- Instructions for the task -
Restate word for word the lines beginning with the one that contains "Debye characteristic temperature from elastic data: 103.2" and ending at the bottom of the records below, both included.

++++++++

Computed values

cinnabar HgTe
functional: PET-OMat-S (machine-learned potential)
elastic modulus C44: 11.62 GPa
Voigt-Reuss-Hill Poisson ratio ν_VRH: 0.210
v_L (polycrystal): 1.674 km/s
aggregate shear-wave velocity V_S: 1.014 km/s
Debye characteristic temperature from elastic data: 103.2 K
measured: HgTe (F-43m): Poisson's ratio 0.35 (290 K, Hill average from single-crystal stiffnesses), longitudinal speed of sound 2.76 km/s (298 K), Debye temperature 147.5 K

Ge1 Hf1 N8 Si4 (R3m)
functional: PET-MAD-S 1.6 (machine-learned potential)
elastic modulus C44: 180.2 GPa

Co3 Ge4 Mo1 (R3)
functional: MACE-MPA-0 (machine-learned potential)
elastic modulus C44: 79.30 GPa

Al2 Ba1 O6 Ti1 (P4/mmm)
functional: MACE-MPA-0+D3(BJ) (machine-learned potential)
elastic modulus C44: 77.09 GPa

BaCd2Sb2 (P-3m1)
functional: PBE
elastic modulus C44: 11.56 GPa
Voigt-Reuss-Hill Poisson ratio ν_VRH: 0.300
v_L (polycrystal): 3.111 km/s
aggregate shear-wave velocity V_S: 1.664 km/s
Debye characteristic temperature from elastic data: 171.6 K

SrSnPCl (R3m)
functional: PET-OMat-S (machine-learned potential)
remark: doubtful: it relaxed to a cell whose proportions differ from the given one's by over 8%
elastic modulus C44: 15.54 GPa

B2 AlRu (Pm-3m), on the lattice of TiRu
functional: PBEsol
elastic modulus C44: 108.0 GPa
Voigt-Reuss-Hill Poisson ratio ν_VRH: 0.259
v_L (polycrystal): 6.163 km/s
aggregate shear-wave velocity V_S: 3.514 km/s
Debye characteristic temperature from elastic data: 480.8 K
measured: unstrained AlRu (Pm-3m): Poisson's ratio 0.28 (polycrystal, experimental column of Table 8)

Pd1 Pt1 (P4/mmm), using the NiPt cell parameters
functional: EAM (force field)
elastic modulus C44: 152.3 GPa
Voigt-Reuss-Hill Poisson ratio ν_VRH: 0.416
v_L (polycrystal): 5.356 km/s
aggregate shear-wave velocity V_S: 2.034 km/s
Debye characteristic temperature from elastic data: 295.2 K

++++++++

- Result -
Debye characteristic temperature from elastic data: 103.2 K
measured: HgTe (F-43m): Poisson's ratio 0.35 (290 K, Hill average from single-crystal stiffnesses), longitudinal speed of sound 2.76 km/s (298 K), Debye temperature 147.5 K

Ge1 Hf1 N8 Si4 (R3m)
functional: PET-MAD-S 1.6 (machine-learned potential)
elastic modulus C44: 180.2 GPa

Co3 Ge4 Mo1 (R3)
functional: MACE-MPA-0 (machine-learned potential)
elastic modulus C44: 79.30 GPa

Al2 Ba1 O6 Ti1 (P4/mmm)
functional: MACE-MPA-0+D3(BJ) (machine-learned potential)
elastic modulus C44: 77.09 GPa

BaCd2Sb2 (P-3m1)
functional: PBE
elastic modulus C44: 11.56 GPa
Voigt-Reuss-Hill Poisson ratio ν_VRH: 0.300
v_L (polycrystal): 3.111 km/s
aggregate shear-wave velocity V_S: 1.664 km/s
Debye characteristic temperature from elastic data: 171.6 K

SrSnPCl (R3m)
functional: PET-OMat-S (machine-learned potential)
remark: doubtful: it relaxed to a cell whose proportions differ from the given one's by over 8%
elastic modulus C44: 15.54 GPa

B2 AlRu (Pm-3m), on the lattice of TiRu
functional: PBEsol
elastic modulus C44: 108.0 GPa
Voigt-Reuss-Hill Poisson ratio ν_VRH: 0.259
v_L (polycrystal): 6.163 km/s
aggregate shear-wave velocity V_S: 3.514 km/s
Debye characteristic temperature from elastic data: 480.8 K
measured: unstrained AlRu (Pm-3m): Poisson's ratio 0.28 (polycrystal, experimental column of Table 8)

Pd1 Pt1 (P4/mmm), using the NiPt cell parameters
functional: EAM (force field)
elastic modulus C44: 152.3 GPa
Voigt-Reuss-Hill Poisson ratio ν_VRH: 0.416
v_L (polycrystal): 5.356 km/s
aggregate shear-wave velocity V_S: 2.034 km/s
Debye characteristic temperature from elastic data: 295.2 K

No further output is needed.